- Tasks
1. Check statements (a), (b) and (c) against the notes on ecosystems. For each one, answer yes or no and quote the words that decide it.
(a) Tundra is found in regions with a tropical semi-arid climate.
(b) The climate of savannas is hot with wet and dry seasons.
(c) Wildlife corridors involve planting strips of forest.
2. According to the notes on ecosystems, what is the name of the process in which water uses soil particles and smaller rocks to erode downwards into the soil?

- Page text
Tundra: Found where Winters are cold and Summers are short (arctic areas)
Savanna: Found in regions that have a tropical semi-arid climate (above and below the equator)
Tropical Rainforests (Climate and Distinctive Features)
Climate: Hot and wet - humid
Distinctive Features: Hot climate and abundant rainfall allow for rapid plant growth and trees that can reach very high heights
Savannas (Climate and Distinctive Features)
Climate: Hot with wet and dry seasons
Distinctive Features: An open tree canopy (i.e., scattered trees) above a continuous tall grass understory
How humans impact the ecosystems of: Tropical Rainforests
Deforestation:
Exposes soil to erosion
Takes carbon dioxide out of the biosphere and then lithosphere contributing to global warming
Creates ecological islands - separating groups of animals from others
Nutrient cycles are broken
The use of heavy machinery damages shrubs → derives insects of food → disrupts the food chain
How humans impact the ecosystems of: Savanna
Desertification:
Slash and burn of trees → reduces evapotranspiration levels → reduces rainfall levels → reduces water for people who rely on rivers for water
The removal of vegetation → leaf litter can no longer fall into the soil → the nutrient cycle is broken → shrubs no longer replace nutrients or help to maintain a healthy soil structure by adding organic material to the soil
The destruction of the tree canopy → exposes the soil to rain splash erosion + during heavy rainfall the water flows over the surface of the ground in sheets, eroding all the organic material from the upper layers of the soil. On steeper slopes the power of the water picks up and carries soil particles and smaller rocks → it uses these to erode downwards into the soil in a process known as gulley erosion.
Sustainable Management of: Tropical Rainforests
Wildlife corridors - planting strips of forest to connect the remaining fragments of forest together. Allows animals to move freely from one area of forest to another without coming into conflict with people.

- Information shown
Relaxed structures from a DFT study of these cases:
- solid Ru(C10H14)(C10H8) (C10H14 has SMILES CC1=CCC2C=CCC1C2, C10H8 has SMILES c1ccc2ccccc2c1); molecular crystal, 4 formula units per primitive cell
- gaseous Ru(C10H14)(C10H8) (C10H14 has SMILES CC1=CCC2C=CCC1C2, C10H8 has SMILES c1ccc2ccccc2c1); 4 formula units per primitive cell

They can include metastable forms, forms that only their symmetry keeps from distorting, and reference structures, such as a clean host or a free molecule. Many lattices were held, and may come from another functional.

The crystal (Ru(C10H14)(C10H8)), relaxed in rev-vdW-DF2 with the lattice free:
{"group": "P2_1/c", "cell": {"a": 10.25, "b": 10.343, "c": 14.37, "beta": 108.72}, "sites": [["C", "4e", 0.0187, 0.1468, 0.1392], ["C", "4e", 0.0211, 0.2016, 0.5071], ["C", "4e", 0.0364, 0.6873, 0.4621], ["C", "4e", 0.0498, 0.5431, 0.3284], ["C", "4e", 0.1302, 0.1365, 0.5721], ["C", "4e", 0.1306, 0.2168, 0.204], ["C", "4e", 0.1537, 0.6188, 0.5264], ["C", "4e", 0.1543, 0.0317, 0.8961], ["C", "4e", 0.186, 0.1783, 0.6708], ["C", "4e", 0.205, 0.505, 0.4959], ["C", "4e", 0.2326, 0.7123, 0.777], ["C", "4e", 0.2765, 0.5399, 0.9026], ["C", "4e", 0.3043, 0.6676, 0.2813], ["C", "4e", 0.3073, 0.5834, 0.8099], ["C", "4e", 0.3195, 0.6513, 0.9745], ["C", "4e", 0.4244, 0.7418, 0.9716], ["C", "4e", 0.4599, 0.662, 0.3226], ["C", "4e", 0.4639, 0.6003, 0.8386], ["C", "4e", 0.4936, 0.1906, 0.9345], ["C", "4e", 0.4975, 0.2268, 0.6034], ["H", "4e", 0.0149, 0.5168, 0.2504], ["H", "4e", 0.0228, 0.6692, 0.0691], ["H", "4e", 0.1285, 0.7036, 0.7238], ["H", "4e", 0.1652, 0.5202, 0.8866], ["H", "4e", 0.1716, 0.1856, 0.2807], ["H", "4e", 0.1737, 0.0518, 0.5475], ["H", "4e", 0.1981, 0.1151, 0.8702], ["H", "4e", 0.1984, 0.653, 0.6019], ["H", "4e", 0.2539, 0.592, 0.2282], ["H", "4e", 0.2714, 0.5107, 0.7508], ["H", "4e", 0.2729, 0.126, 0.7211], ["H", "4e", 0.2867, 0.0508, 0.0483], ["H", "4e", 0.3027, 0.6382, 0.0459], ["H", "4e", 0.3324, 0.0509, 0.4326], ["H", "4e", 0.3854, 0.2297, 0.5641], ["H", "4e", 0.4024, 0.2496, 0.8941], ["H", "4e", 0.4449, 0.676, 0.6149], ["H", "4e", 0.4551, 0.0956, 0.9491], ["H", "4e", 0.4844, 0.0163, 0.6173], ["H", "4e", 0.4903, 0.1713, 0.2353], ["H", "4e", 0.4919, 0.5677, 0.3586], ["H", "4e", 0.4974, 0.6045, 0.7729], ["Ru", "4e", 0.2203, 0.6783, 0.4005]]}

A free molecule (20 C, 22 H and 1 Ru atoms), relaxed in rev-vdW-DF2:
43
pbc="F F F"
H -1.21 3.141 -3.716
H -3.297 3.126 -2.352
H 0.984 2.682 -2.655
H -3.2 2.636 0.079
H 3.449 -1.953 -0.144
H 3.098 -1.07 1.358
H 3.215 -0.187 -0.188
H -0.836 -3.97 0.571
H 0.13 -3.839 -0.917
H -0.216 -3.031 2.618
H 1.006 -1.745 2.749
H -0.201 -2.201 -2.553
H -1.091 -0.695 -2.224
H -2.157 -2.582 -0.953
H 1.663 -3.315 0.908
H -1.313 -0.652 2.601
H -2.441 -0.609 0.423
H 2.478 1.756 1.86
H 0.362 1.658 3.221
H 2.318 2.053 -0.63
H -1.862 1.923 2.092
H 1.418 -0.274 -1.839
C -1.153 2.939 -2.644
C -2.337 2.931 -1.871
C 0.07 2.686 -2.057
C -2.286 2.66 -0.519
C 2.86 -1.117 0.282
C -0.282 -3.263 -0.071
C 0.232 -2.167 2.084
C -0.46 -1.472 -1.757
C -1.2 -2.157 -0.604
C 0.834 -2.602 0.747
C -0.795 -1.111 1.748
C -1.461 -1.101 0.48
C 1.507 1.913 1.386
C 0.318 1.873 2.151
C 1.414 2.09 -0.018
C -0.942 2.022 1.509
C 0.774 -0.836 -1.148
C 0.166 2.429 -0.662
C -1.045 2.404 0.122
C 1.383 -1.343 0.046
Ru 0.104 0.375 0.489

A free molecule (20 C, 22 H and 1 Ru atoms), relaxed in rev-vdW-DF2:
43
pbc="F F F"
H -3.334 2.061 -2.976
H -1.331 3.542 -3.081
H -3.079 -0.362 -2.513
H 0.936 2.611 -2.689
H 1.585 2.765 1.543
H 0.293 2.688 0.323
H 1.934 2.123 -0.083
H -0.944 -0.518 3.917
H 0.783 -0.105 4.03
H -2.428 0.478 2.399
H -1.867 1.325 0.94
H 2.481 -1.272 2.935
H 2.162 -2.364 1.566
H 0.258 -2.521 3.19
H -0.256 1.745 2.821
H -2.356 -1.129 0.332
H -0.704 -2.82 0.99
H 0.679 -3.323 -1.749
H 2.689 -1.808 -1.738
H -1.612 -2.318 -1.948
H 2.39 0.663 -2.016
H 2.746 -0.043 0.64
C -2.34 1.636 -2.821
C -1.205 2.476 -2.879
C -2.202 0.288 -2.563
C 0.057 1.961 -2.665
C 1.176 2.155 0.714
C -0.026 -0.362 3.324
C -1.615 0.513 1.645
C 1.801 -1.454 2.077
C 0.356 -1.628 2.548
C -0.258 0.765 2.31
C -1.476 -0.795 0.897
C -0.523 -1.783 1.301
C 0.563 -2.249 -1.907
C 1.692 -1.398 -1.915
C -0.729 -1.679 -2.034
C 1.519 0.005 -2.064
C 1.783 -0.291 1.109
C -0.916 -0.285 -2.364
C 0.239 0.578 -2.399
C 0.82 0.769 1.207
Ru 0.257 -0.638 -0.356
---
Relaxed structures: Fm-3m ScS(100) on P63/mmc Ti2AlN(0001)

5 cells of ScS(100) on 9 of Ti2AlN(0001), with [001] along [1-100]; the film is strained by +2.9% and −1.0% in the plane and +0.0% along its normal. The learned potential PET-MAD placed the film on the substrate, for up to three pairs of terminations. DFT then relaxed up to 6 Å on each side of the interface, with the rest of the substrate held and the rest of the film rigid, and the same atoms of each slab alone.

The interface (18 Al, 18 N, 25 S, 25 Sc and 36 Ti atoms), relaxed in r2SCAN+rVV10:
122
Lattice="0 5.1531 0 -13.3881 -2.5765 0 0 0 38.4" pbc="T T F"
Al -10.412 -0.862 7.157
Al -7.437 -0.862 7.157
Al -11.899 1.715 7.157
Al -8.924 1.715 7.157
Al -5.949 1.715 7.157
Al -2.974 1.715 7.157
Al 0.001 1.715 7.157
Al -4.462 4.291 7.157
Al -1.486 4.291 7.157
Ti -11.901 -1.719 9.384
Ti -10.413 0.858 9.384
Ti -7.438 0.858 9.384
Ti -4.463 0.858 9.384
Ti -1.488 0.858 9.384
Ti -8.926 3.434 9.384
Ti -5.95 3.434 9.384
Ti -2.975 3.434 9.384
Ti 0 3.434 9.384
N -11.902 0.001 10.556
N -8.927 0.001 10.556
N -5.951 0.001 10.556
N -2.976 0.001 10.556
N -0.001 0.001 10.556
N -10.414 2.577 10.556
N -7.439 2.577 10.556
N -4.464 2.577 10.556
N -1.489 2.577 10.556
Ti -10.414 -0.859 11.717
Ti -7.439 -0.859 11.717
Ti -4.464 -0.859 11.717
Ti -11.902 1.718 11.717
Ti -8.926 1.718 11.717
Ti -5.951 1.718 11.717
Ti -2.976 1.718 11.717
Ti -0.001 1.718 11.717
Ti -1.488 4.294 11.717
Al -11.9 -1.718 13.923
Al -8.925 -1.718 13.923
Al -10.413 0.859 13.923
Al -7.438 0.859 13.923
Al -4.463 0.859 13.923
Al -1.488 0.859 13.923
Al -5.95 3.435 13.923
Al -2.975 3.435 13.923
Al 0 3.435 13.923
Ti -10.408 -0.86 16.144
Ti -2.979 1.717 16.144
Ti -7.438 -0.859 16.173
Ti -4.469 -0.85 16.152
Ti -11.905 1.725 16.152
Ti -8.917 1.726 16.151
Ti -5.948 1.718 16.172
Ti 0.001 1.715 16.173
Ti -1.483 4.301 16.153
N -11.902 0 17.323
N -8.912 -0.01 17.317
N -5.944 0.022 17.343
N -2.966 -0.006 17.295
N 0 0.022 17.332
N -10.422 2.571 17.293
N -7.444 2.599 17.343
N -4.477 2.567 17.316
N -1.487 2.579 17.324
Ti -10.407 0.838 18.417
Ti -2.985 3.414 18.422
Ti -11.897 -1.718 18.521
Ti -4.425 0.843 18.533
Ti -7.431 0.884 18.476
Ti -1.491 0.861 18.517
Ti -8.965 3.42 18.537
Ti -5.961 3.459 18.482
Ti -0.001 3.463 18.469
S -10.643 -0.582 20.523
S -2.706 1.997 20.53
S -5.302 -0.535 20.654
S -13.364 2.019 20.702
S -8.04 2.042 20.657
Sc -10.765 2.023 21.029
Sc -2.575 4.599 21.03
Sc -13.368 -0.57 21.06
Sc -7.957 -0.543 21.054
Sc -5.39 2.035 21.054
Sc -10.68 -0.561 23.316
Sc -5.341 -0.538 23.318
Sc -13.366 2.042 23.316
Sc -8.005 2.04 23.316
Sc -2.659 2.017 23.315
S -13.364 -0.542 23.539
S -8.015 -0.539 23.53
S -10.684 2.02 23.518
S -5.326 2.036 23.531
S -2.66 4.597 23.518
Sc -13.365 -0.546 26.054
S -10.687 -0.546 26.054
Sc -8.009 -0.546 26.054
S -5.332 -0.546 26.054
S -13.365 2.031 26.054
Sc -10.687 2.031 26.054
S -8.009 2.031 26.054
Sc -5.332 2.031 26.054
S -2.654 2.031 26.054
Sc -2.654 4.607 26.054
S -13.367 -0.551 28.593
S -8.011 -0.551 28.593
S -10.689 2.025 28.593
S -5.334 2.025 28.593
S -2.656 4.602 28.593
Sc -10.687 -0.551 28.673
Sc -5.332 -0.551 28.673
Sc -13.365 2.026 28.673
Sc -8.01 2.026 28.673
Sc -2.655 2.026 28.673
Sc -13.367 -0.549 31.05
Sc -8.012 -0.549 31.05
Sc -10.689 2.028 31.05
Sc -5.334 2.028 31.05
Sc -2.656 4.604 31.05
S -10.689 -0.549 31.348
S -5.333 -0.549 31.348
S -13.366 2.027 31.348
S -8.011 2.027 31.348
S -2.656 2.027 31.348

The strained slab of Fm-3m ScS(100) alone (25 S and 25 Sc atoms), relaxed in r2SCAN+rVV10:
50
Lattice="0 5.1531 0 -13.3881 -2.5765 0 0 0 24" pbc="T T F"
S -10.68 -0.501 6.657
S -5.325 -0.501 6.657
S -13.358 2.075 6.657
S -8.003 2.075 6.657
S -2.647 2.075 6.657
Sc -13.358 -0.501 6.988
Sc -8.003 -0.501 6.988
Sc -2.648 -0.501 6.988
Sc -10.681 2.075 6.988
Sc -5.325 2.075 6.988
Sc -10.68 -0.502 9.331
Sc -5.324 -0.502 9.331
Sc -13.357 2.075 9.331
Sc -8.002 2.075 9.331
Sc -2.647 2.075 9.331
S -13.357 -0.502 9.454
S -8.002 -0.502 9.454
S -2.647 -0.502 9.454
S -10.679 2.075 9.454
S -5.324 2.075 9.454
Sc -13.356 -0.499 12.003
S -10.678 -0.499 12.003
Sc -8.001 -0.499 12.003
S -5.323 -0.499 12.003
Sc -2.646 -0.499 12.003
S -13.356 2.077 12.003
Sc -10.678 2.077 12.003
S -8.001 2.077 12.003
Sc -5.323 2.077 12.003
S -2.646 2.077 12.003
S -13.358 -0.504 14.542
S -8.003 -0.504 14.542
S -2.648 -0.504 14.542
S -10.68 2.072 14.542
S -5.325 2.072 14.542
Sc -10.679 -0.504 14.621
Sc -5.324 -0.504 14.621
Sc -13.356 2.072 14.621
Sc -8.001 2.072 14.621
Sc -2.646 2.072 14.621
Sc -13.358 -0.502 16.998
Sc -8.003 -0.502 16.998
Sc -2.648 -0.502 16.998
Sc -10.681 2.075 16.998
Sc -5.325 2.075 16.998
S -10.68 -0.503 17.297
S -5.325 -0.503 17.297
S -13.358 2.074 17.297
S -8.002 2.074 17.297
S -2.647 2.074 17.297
---
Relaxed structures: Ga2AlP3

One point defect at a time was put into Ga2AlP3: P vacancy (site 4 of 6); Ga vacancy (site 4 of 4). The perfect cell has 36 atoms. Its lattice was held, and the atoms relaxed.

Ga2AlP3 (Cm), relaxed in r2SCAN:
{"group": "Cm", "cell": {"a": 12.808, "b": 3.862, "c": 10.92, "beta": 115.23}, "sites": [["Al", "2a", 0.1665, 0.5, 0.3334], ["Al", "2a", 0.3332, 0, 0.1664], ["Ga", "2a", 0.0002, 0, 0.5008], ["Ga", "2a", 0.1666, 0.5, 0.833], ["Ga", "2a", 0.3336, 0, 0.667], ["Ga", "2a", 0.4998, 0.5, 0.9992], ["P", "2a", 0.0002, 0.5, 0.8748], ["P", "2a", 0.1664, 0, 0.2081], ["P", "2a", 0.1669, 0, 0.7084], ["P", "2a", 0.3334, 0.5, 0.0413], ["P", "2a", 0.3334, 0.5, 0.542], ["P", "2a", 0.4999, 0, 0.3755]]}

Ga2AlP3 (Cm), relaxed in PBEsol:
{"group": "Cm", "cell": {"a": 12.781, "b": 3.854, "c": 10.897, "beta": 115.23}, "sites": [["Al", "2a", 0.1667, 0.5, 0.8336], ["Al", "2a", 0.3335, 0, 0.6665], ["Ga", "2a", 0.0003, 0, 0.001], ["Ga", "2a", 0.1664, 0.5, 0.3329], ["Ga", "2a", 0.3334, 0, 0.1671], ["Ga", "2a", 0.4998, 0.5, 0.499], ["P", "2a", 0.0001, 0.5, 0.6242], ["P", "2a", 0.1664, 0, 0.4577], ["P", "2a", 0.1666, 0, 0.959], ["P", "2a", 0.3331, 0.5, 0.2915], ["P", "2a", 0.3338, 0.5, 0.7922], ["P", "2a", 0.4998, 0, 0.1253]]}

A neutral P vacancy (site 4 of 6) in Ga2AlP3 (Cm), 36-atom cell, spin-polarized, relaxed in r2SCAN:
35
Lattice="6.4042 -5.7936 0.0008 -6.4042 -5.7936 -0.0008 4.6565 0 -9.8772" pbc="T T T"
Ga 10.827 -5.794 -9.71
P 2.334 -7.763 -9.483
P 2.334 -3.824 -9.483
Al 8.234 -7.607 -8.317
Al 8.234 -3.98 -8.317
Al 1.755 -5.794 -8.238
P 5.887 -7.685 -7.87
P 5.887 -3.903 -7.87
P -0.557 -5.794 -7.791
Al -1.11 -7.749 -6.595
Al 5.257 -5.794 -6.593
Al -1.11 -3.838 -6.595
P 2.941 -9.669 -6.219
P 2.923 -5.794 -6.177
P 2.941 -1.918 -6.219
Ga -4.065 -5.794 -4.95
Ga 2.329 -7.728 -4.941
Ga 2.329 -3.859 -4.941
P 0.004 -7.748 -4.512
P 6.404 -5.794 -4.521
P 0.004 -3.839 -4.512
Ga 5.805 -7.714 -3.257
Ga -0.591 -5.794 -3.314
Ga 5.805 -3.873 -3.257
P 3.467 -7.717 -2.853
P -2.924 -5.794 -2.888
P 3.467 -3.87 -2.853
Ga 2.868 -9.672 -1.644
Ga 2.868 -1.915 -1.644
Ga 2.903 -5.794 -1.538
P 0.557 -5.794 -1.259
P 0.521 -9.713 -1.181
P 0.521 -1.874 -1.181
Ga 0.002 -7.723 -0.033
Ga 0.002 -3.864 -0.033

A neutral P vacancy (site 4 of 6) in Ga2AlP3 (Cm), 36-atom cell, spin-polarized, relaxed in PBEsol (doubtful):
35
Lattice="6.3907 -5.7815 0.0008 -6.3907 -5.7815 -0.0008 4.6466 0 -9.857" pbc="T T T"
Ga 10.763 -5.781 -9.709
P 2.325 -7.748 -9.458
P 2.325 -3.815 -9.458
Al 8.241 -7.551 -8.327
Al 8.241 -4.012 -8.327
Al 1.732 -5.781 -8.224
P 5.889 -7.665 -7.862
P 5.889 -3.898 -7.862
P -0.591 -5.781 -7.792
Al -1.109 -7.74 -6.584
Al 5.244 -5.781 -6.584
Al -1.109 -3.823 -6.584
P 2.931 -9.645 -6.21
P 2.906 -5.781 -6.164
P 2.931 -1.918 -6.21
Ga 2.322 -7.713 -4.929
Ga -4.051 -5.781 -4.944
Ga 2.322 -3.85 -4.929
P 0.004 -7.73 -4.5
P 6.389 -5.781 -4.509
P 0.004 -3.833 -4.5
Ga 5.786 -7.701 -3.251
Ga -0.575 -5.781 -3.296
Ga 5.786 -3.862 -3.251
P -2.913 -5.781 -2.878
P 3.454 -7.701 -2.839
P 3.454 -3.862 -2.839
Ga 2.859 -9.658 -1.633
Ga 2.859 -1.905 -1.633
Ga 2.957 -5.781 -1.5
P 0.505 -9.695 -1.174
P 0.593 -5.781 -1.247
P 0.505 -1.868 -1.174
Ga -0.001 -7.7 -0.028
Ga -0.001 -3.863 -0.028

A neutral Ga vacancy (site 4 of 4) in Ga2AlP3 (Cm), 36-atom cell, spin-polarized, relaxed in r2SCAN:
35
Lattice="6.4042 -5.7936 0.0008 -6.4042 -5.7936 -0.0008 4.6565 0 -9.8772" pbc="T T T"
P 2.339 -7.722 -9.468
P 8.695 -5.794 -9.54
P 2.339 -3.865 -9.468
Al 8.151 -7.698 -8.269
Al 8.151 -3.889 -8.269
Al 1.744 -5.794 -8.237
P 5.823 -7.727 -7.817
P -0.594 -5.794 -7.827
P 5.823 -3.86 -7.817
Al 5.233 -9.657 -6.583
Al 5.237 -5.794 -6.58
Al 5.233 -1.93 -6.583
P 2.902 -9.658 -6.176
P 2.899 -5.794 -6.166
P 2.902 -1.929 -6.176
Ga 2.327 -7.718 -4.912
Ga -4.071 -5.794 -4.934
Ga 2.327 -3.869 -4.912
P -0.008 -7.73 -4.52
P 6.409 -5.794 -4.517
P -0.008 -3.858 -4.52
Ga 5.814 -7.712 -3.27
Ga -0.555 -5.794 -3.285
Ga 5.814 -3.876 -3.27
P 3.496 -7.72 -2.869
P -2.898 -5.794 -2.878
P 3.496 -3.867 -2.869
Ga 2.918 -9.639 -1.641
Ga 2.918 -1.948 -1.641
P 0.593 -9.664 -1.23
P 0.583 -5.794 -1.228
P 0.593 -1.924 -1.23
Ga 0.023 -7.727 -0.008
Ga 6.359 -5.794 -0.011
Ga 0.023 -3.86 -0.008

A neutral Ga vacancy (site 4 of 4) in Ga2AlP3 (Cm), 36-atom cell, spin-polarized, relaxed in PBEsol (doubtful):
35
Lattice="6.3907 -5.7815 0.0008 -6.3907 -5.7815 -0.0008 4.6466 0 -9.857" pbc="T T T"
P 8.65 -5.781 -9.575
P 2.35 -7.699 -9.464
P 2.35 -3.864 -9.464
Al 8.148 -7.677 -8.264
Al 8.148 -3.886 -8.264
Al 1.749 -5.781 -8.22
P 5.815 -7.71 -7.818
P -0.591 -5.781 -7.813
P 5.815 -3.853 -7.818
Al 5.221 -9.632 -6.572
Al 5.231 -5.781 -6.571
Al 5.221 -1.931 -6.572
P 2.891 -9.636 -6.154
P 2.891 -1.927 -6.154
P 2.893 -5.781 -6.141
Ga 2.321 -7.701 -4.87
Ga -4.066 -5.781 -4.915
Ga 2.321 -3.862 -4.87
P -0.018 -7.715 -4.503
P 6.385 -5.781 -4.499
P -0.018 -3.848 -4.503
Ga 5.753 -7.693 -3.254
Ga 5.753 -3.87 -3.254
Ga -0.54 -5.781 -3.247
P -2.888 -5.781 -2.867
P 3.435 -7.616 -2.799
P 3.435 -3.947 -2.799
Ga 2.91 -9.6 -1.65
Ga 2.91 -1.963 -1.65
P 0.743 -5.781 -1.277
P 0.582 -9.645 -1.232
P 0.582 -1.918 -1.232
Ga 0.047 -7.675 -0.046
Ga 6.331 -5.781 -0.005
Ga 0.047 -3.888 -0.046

- List of answers
1.
(a) No: "Found where Winters are cold and Summers are short (arctic areas)"
(b) Yes: "Hot with wet and dry seasons"
(c) Yes: "planting strips of forest to connect the remaining fragments of forest together"

2. Gulley erosion